V2V Communication using Free Space Optics
Another project I’m really proud of, where I combined the principles of Optical Communication and Networking to develop a Vehicle-to-Vehicle (V2V) communication system using optics as the communication medium. I designed an error-resilient communication protocol from scratch and successfully demonstrated the transmission of vehicle lane changes, braking, and speed information to another vehicle through a free-space optics medium. #V2V #Networking #FSO
Project developed as part of the coursework ECE4005 – Optical Communication Network in my undergrad.
Working
Hardware Setup
Transmitter End
Receiver End
Working
- At the Transmitter, It takes the input of speed/lane/brake information from the keypad and converts that into frame of bits and sends using LASER.
- At Receiver, a LDR detects the light and based on the intensity it determines 1/0 and reforms the frame bits into meaningful info. Once this is done it sends the ACK.
- At transmitter, it waits for a ACK for certain timeout period, if not received it retransmits again. During this transmission if the RX misses any bits, it can dynamically adjust the reception to the next incoming frame based on the header and trailer information.
Frame The frame is 17 bits long and the data bits are 9 bits long.
The dataword length is chosen based on the information transmitted range.

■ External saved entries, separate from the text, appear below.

First-principles data

sodium bismuth titanate [P4mm] | GLLB-SC | hole mass (harmonic mean over directions) 0.596 m_e
alpha-silicon nitride [P31c], -1.5% biaxial strain parallel to (11-20) | GFN1-xTB (tight binding) (remark: doubtful) | hole mass (harmonic mean over directions) 2.350 m_e
GaAlSb2 [Pm], +1.6% uniaxial strain along [010], other dimensions held | DFT-PBEsol (remark: doubtful: the gap is so narrow that the bands may be inverted) | hole mass (harmonic mean over directions) 0.063 m_e
Ga6InN7 [R-3m] | DFT-PBEsol (remark: doubtful) | hole mass (harmonic mean over directions) 0.637 m_e
ScIn2BN4 [C2/m] | revTPSS (remark: doubtful: the gap is so narrow that the bands may be inverted) | hole mass (harmonic mean over directions) 0.673 m_e
Cd2ZnCl6 [P-3m1], +4.5% strain applied along the [11-20] axis | GLLB-SC (remark: doubtful) | hole mass (harmonic mean over directions) 1.432 m_e
SrCaHf2O6 [P4/mmm], at 3 GPa | DFT-PBE (remark: doubtful) | hole mass (harmonic mean over directions) 1.288 m_e
Al2SeS [P3m1], at 4.5 GPa | r2SCAN+rVV10 | hole mass (harmonic mean over directions) 0.439 m_e
Al3P2As [Imm2] | DFT-PBE | hole mass (harmonic mean over directions) 0.320 m_e
ZnSnO2 [P4mm], fixed CdSnO2 cell | r2SCAN+rVV10 | hole mass (harmonic mean over directions) 1.170 m_e
pyrophanite (manganese titanate) | revTPSS (remark: doubtful) | hole mass (harmonic mean over directions) 3.134 m_e
SrPbZr2O6 [Pmm2] | DFT (r2SCAN) (remark: doubtful) | hole mass (harmonic mean over directions) 1.900 m_e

compound & space group & case & functional & V/N [Å³/atom] \\
\hline
Sr-Ca-Ga compound SrCa$_2$Ga$_4$ & Immm & +2.4% equibiaxial strain in (001) & PET-OMAD-S (machine-learned potential) & 26.1 \\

crystal & symmetry & case & measured & functional & computed band gap [eV] \\
\hline
Ni2B & C2/m & - & Ni2B (I4/mcm): band gap = 0 eV (metallic, no gap) & HSEsol & 0.0 \\
Co4SiGe & Imma & at the lattice parameters of Pd4SiGe & - & hybrid DFT (HSE06) & 0.0 \\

- Lane change - 1 bits (Left/Right)
- Braking - 1 bit (1/0)
- Speed - 7 bit (MAX_SPEED = 127)
Synchronization
We implemented a header/trailer system with bit stuffing. Due to this additional feature the frames which are partially missed by the receiver, can be received again without much re transmission. Header - 1011 , trailer - 1010.
The system follows Stop and Wait protocol. The sender waits for a ACK from the receiver after each frame, if not received, transmitter sends the frame again. Right now the timeout period for acknowledgement is 1.5sec at the transmitter end.